Park, the 25-year-old Welshman who was a runner-up and a winner in his first two events on the European Tour in June, is not quite in the Sergio Garcia class. But he is another of the young, talented, powerful and fearless golfers the game is currently throwing up. Against this new wave, the Faldo of recent times has looked tired and outdated.

His latest overhaul, with the coach Mitchell Spearman and the sports psychologist Kjell Enhager, might have done the trick but the impression is that whatever Faldo does this week it would not be enough. "There is a limit to how far I'll go down the list," James said. "I said before it's unlikely I would go outside the top 20, but I didn't discount it." The win Faldo craves would put him only 22nd in the qualifying rankings.

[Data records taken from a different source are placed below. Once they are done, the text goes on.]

Simulation summary

r2SCAN predicts that Y5HfAs6 in C2/m has a nearest neighbours (Hf–As) of 2.77 Å and a nearest neighbours (Y–As) of 2.87 Å.

r²SCAN shifted to the HSE06 gap predicts that LiBaScS3 in Cmcm has a refractive index at 589 nm (along a) of 2.56, a refractive index at 589 nm (along b) of 2.44 and a refractive index at 589 nm (along c) of 2.51.

r2SCAN gives YAl11 in I4_1/amd a width of hyperbolic range of 0.00 eV and a mean interband ε2 from 800 to 2500 nm of 120.

r2SCAN gives MoRh4Pt3 in I4/mmm a colour CIELAB (L*) of 89, a colour CIELAB (a*) of 1, a colour CIELAB (b*) of 3 and a colour CIELAB (C*) of 3.

r2SCAN gives Nb2Pd9Ga in P4/mmm a volume of 15.1 Å³/atom.

r2SCAN gives SrCoIrB2 in I-4m2 a states at the Fermi level per eV per atom of its element (Sr 4d) of 0.16, a states at the Fermi level per eV per atom of its element (Co 3d) of 0.32, a states at the Fermi level per eV per atom of its element (Ir 5d) of 0.11 and a states at the Fermi level per eV per atom of its element (B 2p) of 0.11.

r²SCAN+rVV10 predicts that PtSe in R-3m has a wavelength (dip in reflectance) of 650 nm and a reflectance (dip in reflectance) of 48 %.

r²SCAN + SOC predicts that sillimanite-type LiZn(SO4)F has a valence spin splitting of 0.00 meV, a valence spin splitting coefficient α of 0.00 eV Å, a conduction spin splitting of 0.00 meV and a conduction spin splitting coefficient α of 0.00 eV Å.

r2SCAN gives Sc4PdPt2Au in R-3m an elastic constant (C11) of 194 GPa, an elastic constant (C12) of 107 GPa, an elastic constant (C13) of 104 GPa, an elastic constant (C33) of 185 GPa, an elastic constant (C44) of 41.7 GPa and an elastic constant (C14) of -4.3 GPa.

r2SCAN predicts that Mn4GaGeC2 in P-6m2 has a mean interband ε2 from 800 to 2500 nm of 33.

r2SCAN gives VRu3 in Pmm2 a unscreened plasma energy of free electrons of 5.49 eV, a least unscreened plasma energy over polarisations of 4.76 eV, a lowest plasmon of 10.84 eV, a plasmonic quality −ε1/ε2 at 633 nm of 0.02, a sunlight absorbed by an opaque piece of 29 % and a daylight through a 10 nm film of 7 %.

r2SCAN gives NdPdSb2 in P4/nmm an electrons per atom (filled shells, Nd 5d) of 2.2, a band centre from the Fermi level (filled shells, Nd 5d) of -2.47 eV, an electrons per atom (filled shells, Pd 4d) of 9.4, a band centre from the Fermi level (filled shells, Pd 4d) of -3.23 eV, an electrons per atom (filled shells, Sb 5s) of 1.6 and a band centre from the Fermi level (filled shells, Sb 5s) of -9.50 eV.

r2SCAN predicts that CaB2O4 in Pbcn has an electron density of states mass of 0.54 m_e, an effective density of conduction states at 300 K of 1e+19 per cm³, a distance to the next conduction band of 0.60 eV, a hole mass of 3.0 m_e, a hole density of states mass of 4.5 m_e and an effective density of valence states at 300 K of 2.4e+20 per cm³.

r2SCAN predicts that NaUVO6 in P2_1/c has a bulk over shear modulus of 1.68, a longitudinal sound speed of 3.51 km/s, a transverse sound speed of 2.02 km/s, a mean sound speed of 2.25 km/s, a Debye temperature of 275 K and a minimum lattice thermal conductivity of 0.71 W/(m K).

r2SCAN gives Sc4RhPdCu2 in R-3m a mean Bader basin volume (Sc) of 11.0 Å³, a mean Bader basin volume (Rh) of 26.5 Å³, a mean Bader basin volume (Pd) of 26.2 Å³ and a mean Bader basin volume (Cu) of 20.2 Å³.

r²SCAN+U predicts that Cu2CoMn3(PO4)6 in P1 has an elastic constant (C11) of 211 GPa, an elastic constant (C12) of 124 GPa, an elastic constant (C13) of 92.6 GPa, an elastic constant (C22) of 204 GPa, an elastic constant (C23) of 103 GPa and an elastic constant (C33) of 209 GPa.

James added: "I have never questioned Nick's hunger, his commitment or his ability to play under pressure or how much he wants to play in the Ryder Cup. I don't think Nick is alone in that."

Of course, all along James has been careful to obfuscate his comments as much as possible. Yesterday he denied the number of rookies in the team - there could be five or six - would rule out picking another rookie who just missed out on qualifying. "I am not worried about the number of rookies," he said. "I purely judge by how I think they will perform in the Ryder Cup and under that pressure. That's my job."

In the battle for the 10th place, Robert Karlsson, the current resident, scored a 70, as did the next man down, Andrew Coltart - reunited with his clubs after they failed to show up on the same flight as the Scot on Wednesday. Bernhard Langer scored a 69, James a 70 but Harrington, the 27-year-old from Dublin, had the best day.

Harrington, second last week in Ireland, has found it hard to ignore the cup speculation. "You can't help overhearing it," he said. "It's all everyone is talking about. Even those players who can't make it."

Despite James's comments, Harrington appeared baffled that he might be in the wild card running if he does not get the top-three finish he needs to qualify. The former Walker Cup player admitted: "I'm not expecting a wild card. I don't want to destroy my own chances but I'm sure Mark will look to pick someone with experience. I'm not trying to impress him. If I have a good week I'll be in the team anyway."

One rumour, that Seve Ballesteros was on standby were James to qualify and decide to play, can be dismissed. "I have not been asked," Ballesteros said. Were he to qualify, Colin Montgomerie would want James to play. "It's his duty," Montgomerie said. "Otherwise we would not have our strongest team."